- [Task to complete]: According to the passage on combined power and cooling systems, which working fluid did the ORC use in the biomass-powered system analyzed by Nasir et al.?

- [Passage for review]:
== Segment start ==
Other studies for the simultaneous production of power and cooling have been focused on the integration of organic Rankine cycles (ORC) and cooling systems such as vapor compression refrigeration cycles (VCRC), ejector refrigeration cycles (ERC), and absorption cooling systems (ACS).
Regarding the studies integrating an ORC and a VCRC, Alshammari et al. [47] modeled and experimentally validated a new single-rotor expander-compressor device in a combined VCRC and ORC. The system was analyzed at a driven temperature of 90 °C, evaporator temperatures in the VCRC between −20 °C and −5 °C, and rotor speed (500–3000 rpm). The maximum cooling effect, heat-to-cooling efficiency, and exergy efficiency achieved were 5.38 kW, 56%, and 63%, respectively, at evaporator temperatures of 62.75 °C for the ORC and −5 °C for the VCRC. Kim [48] modeled a combined power generation and cooling system comprising an ORC and a VCRC using R245fa, R114, R600, R142b, R152a, and R1234yf. The results showed that the thermal efficiency of the combined ORC–VCC system was almost twice that of the basic ORC system. The results showed that the R245fa exhibited the highest thermal efficiency of 25%, which was 29% higher than the 19.4% achieved using R1234yf under the same operating conditions. Grauberger et al. [49] designed and evaluated an experimental ORC–VCRC of 300 kWth using novel heat integration strategies. The system uses a turbo-compressor sharing a single shaft. The system operated with waste heat at 91 °C and generated chilled water at 7 °C. The thermal efficiency of the Rankine cycle (accounting for pump work) was 7.7%, and the COP of the VCRC was 5.25. Nasir et al. [50] analyzed a biomass-powered combined cooling, heating, and power system based on ORC and VCRC for small-scale developing and underdeveloped communities. The ORC operated with xylene and could deliver 100 kW of electricity. Meanwhile, isobutane was used in the VCRC. The system delivered as much as 30 kW of cooling and 528 kW of heating at various combinations of parameters.
== Segment end ==
- [Material provided]:
== Segment start ==
First-principles data

r2SCAN gives Ca2Pb2Te3S [I4/mmm, tetragonal] an elastic Debye temperature of 217.0 K.

r2SCAN predicts that the (110) surface of Ti2WCu [P4/mmm] (4.5 Å film) has a density of states within about 0.2 eV of the Fermi level of 0.906 states/eV per atom.

r2SCAN gives the (10-11) surface plane of Pd2Te3 [R-3c, rhombohedral] (film 8.6 angstroms in thickness) a density of states within about 0.2 eV of the Fermi level of 0.512 states/eV per atom.

PBEsol predicts that Hg3CdTe4 [Pc, monoclinic] has a formation energy of -0.2 eV/atom.

SCAN+rVV10 gives the (11-20) surface plane of CaRu2O6 [P-31m, trigonal] (film 5.2 angstroms in thickness) a calculated band gap of 0.3 eV.

HSE06 gives the (010) surface of LuHOSe [P21/m] (5.8 Å film) a calculated band gap of 3.2 eV.

SG4 gives selenium at the bismuth position (3-fold site) in BiAt [C2/m, monoclinic] (1 out of 12) (remark: doubtful: it includes the strain energy of another functional's geometry) a substitution energy of -0.1 eV.

optPBE-vdW gives a neutral silicon antisite on the cobalt site (next to 8 Si) in MoCo3Si5 [I-4m2, tetragonal] (36-atom simulation cell, with respect to the elemental phases) (remark: doubtful: it includes the strain energy of another functional's geometry) a formation energy of 2.9 eV.

PBEsol predicts that the (010) surface plane of AgCdGaTe3 [Cm, monoclinic] (film 6.7 angstroms in thickness) has a calculated band gap of 1.0 eV.

PBEsol predicts that BeCdHg3S5 [P1, triclinic] has a calculated band gap of 0.5 eV.

r²SCAN+D3(BJ) predicts that Zr2SnTiTe8 [C2/m, monoclinic] has a volume of 31 Å³/atom.

r2SCAN gives a neutral Ti-on-Sn antisite in TiAu2Sn [P4/mmm] (32-atom cell) a mean outward shift of the defect site's first shell of neighbours of -0.090 Å and a largest shift of a host atom of 0.133 Å.

PBEsol predicts that the (100) surface plane of WCoPt2 [I4/mmm, tetragonal] (film 5.7 angstroms in thickness) has a surface energy of 3.0 J/m2.

MACE-MPA-0 (machine-learned potential) gives MoRh2Cu [I4/mmm, tetragonal] a shear modulus (Hill average) of 105.3 GPa, a Young's modulus (Hill average) of 276.1 GPa, an elastic constant C11 of 341.6 GPa, an elastic constant C12 of 207.7 GPa, an elastic constant C13 of 195.7 GPa and an elastic constant C33 of 306.8 GPa.

SevenNet-l3i5 (machine-learned potential) predicts that Ge2Si5 [C2/m, monoclinic] has a volume of 21 Å³/atom.

As measured, MgLa2RhO6 (P21/c) has a volume of 12.37 Å³/atom (diffraction). PET-OMat-S (machine-learned potential) gives MgLa2RhO6 [P2_1/c, monoclinic] a volume of 13 Å³/atom.

PBEsol predicts that the (100) surface plane of Nb8Au [I4/mmm, tetragonal] (film 9.7 angstroms in thickness) has a surface energy of 3.0 J/m2.

r²SCAN+D3(BJ) gives the (100) surface plane of ScHfIr2 [I4/mmm, tetragonal] (film 4.4 angstroms in thickness) a work function of 4.0 eV.

HSE06 predicts that bromine at the chlorine position in KClF2 [R-3m, rhombohedral] (1 out of 8) has a calculated widest gap near the Fermi level of 4.837 eV and a calculated gap between filled and empty levels of 4.837 eV.

LC-ωPBE predicts that a neutral cadmium-site vacancy (site 2 of 2) in Cd4HfSnO8 [P2/m, monoclinic] (simulation box of 28 atoms) (remark: doubtful) has a calculated widest gap near the Fermi level of 4.683 eV.

r2SCAN predicts that the (11-20) surface plane of Ga3AlN2P2 [R3m, rhombohedral] (film 7.0 angstroms in thickness) has an ionization energy of 5.5 eV.

LDA predicts that the (110) surface plane of c-boron monophosphide (film 4.8 angstroms in thickness) (remark: doubtful: it includes the strain energy of another functional's geometry) has a surface energy of 2.4 J/m2.

PET-OMat-S (machine-learned potential) gives the (101) surface plane of CaNi4Si2 [I4/mcm, tetragonal] (film 10.1 angstroms in thickness) (remark: doubtful: the cells may differ in a second way, such as a distortion that only some of them made, so their differences needn't come from the stated change) a surface energy of 1.5 J/m2.

LDA gives the (110) surface plane of α-PbO2-type tin(IV) oxide (film 3.7 angstroms in thickness) (remark: doubtful: it includes the strain energy of another functional's geometry) a surface energy of 1.4 J/m2.

r2SCAN predicts that the (110) surface plane of Ta3Mo [Fm-3m, cubic] (film 4.6 angstroms in thickness) has a density of states within about 0.2 eV of the Fermi level of 1.339 states/eV per atom.

LDA predicts that indium at the zinc position in MgZn2S3 [Cm, monoclinic] (1 out of 10) has a net spin moment of the cell of 0.917 μB and a largest spin moment on one atom of 0.279 μB.

r2SCAN predicts that Rh substituting for Mo in MoP2 [Cmc21] (1 in 12) (remark: doubtful: the average over energy may be far from the value at the Fermi level itself, and can even change the other way) has a density of states within about 0.4 eV of the Fermi level of 0.178 states/eV per atom.

HSE06 gives zirconium at the tantalum position in A15 Ta3Au (1 out of 24) (remark: doubtful: the average over energy may be far from the value at the Fermi level itself, and can even change the other way) a density of states within about 0.4 eV of the Fermi level of 0.880 states/eV per atom.

rMS-RPBEl gives the (010) surface of Ta5Pt [Cmmm] (13.5 Å film) a density of states within about 0.2 eV of the Fermi level of 1.000 states/eV per atom.

r2SCAN gives the (100) surface of CrRu3 [Imm2] (6.7 Å film) (remark: doubtful) a mean distance to the nearest neighbour of 2.566 Å.

rev-vdW-DF2 gives a neutral gallium-site vacancy in OsGa2 [Fddd, orthorhombic] (36-site supercell, μ_Ga at the Ga-rich limit) (remark: doubtful: it includes the strain energy of another functional's geometry) a formation energy of 2.4 eV.

r²SCAN+rVV10 predicts that lead at the sodium position in Fr2NaAlCl6 [Fm-3m, cubic] (1 out of 4) has a calculated widest gap near the Fermi level of 4.295 eV and a calculated gap between filled and empty levels of 0.000 eV.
== Segment end ==
- [Solution for this task]: Xylene